A friend once asked me this question: “Every month, we earn and spend money. I always keep wondering at the end of the month why there’s only so little left. How can I see where’s my money going”?
I told him to define his questions for me to answer. So here are his questions:
- How much money am I spending this month on basic amenities – such as food and accommodation?
- How much money am I spending on transportation?
- How much money am I spending on entertainment?
- How much am I paying at Costco every month?
- How much is my American Express credit card bill likely to be this month?
- Which restaurant am I visiting frequently?
So, let us take all of these questions and start defining a dimensional model to answer these questions.
The first important thing to dimensional modeling is the Questions.
If we look at all these questions, our answers will be measurable values such as – How much (money), How many (times). These measurable values are called Facts or Measures. We store these measurable values in tables called Fact Tables.
Now when we say 100 times or $5000, it does not make complete sense.We need to qualify these measures using some qualifiers or dimensions. Some of the dimensions to look at are:
- Time
- Expense Category
- Payment Method
- Vendor
- Geography
- Person
Each dimension has columns called attributes. These attributes provide characteristics of the qualifying dimension. These attributes can be related to each other forming a hierarchy such as time dimension wherein attributes can be Year, Quarter, Month, Week, Day etc., and the attributes are related through a hierarchy – Year → Quarter → Month → Week → Day.
Now, the magic of dimensional modeling is that it is designed to aid the reporting.
So, the dimensional model is almost always – a central fact table containing the measures and links to a series of dimensions each qualifying the measures in one particular way. This kind of model is called the Star Schema.
In the star schema design, a single object called a fact table sits in the middle and is connected to other surrounding objects called dimensions like a star. Each dimension is represented as a single table. The primary key in each dimension table is related to a foreign key in the fact table.
Below example is of a star schema.
All the facts in the fact table are related to all dimensions that fact table is related to. i.e., they all have the same level of granularity. A simple star consists of one fact table; a complex star can have more than one fact table. The lines between two tables indicate that there is a primary key / foreign key relationship between the two tables. Note that different dimensions are not related to one another.
In a star schema, each dimension is represented by a single dimensional table. But if one or more dimensional table is normalized into multiple lookup tables, say, each representing a level in the dimensional hierarchy. Such a dimensional model is called snowflake schema.
Below is an example of a snowflake schema.
Now, let us discuss gathering requirements. As mentioned in the previous section we need to gather requirements by getting the business questions that need to be answered. The resultant step is to convert these questions into Information Packages:
Then, build a requirements specification document with the following sections:
- State the purpose and scope of the project. Include broad project justification. Provide an executive summary of each subsequent section.
- General requirements descriptions. Describe the source systems reviewed. Include interview summaries. Broadly state what types of information requirements are needed in the data warehouse.

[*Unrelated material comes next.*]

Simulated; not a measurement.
{"formula": "BaMgCu", "space_group": "I4/mmm", "property": "electric field gradients and quadrupole couplings", "method": {"name": "r²SCAN", "program": "dft", "known_error": "In our tests on 74 crystals, 83 quadrupole couplings of various elements lay typically 10% from the measured ones, and within 25% four times in five, though small ones can be far off."}, "notes": ["The gradients are for atoms at rest. Vzz is the tensor's principal value of largest size. A coupling is the size of eQVzz/h, for the isotope's tabulated quadrupole moment Q (Stone, IAEA, INDC(NDS)-0833, 2021)."], "caution": "Some of these results are doubtful; see the notes after them.", "structure": {"cell": {"a": 4.389, "c": 19.508}, "sites": [["Ba", "4e", 0, 0, 0.1563], ["Mg", "4c", 0, 0.5, 0], ["Cu", "4e", 0, 0, 0.4191]], "relaxed_in": "r²SCAN", "starting_structure": "a calculated one from the Alexandria database"}, "values": {"sites": {"Ba": {"Vzz_1e21_V_per_m2": 0.36, "asymmetry": 0.0, "isotope": "137Ba", "quadrupole_coupling_size_MHz": 2.04, "highest_NQR_line_MHz": 1.02}, "Mg": {"Vzz_1e21_V_per_m2": 1.15, "asymmetry": 0.44, "isotope": "25Mg", "quadrupole_coupling_size_MHz": 5.52, "highest_NQR_line_MHz": 1.6}, "Cu": {"Vzz_1e21_V_per_m2": -0.21, "asymmetry": 0.0, "Vzz_axis": "along c", "isotope": "63Cu", "quadrupole_coupling_size_MHz": 1.13, "highest_NQR_line_MHz": 0.565}}}, "ground_state": {"method": "r²SCAN", "program": "dft", "energy_above_hull_meV_per_atom": 84, "magnetic_order": "none"}, "notes_on_the_results": {"notes": ["At Cu, a coarser mesh of k-points changes the gradient by 5%.", "By Löwdin's projections, Cu's d orbitals hold 9.83 electrons, and dxy + dx²−y² − (dxz + dyz)/2 − dz² is −0.01, with z along the axis of Vzz. These counts move charge from anions to cations, so they compare only between sites with like neighbours, and to about 0.03 electron. A positive imbalance makes Vzz more positive, but uneven p orbitals, which aren't counted, often outweigh it.", "At Ba and Mg, a coarser mesh of k-points may change the gradient by up to a quarter, or by 0.04 × 10²¹ V/m² where it is small."]}, "run_times": {"this_property": ["r²SCAN single point with electric field gradients (6 atoms, 2,352 k-points): 9 s on 16 vCPUs (AMD EPYC).", "r²SCAN single point with electric field gradients (6 atoms, 1,125 k-points): 22 s on 4 vCPUs (AMD EPYC).", "r²SCAN single point (6 atoms, 512 k-points): 19 s on 4 vCPUs (AMD EPYC).", "Together these used 5.1 vCPU-minutes."]}}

- Specific requirements. Include details of source data needed. List the data transformation and storage requirements. Describe the types of information delivery methods needed by the users.
- Information packages. Provide as much detail as possible for each information package. Include in the form of package diagrams.
- Other requirements. Cover miscellaneous requirements such as data extract frequencies, data loading methods, and locations to which information must be delivered.
- User expectations. State the expectations in terms of problems and opportunities. Indicate how the users expect to use the data warehouse.
- User participation and sign-off. List the tasks and activities in which the users are expected to participate throughout the development life cycle.
- General implementation plan. At this stage, give a high-level plan for implementation.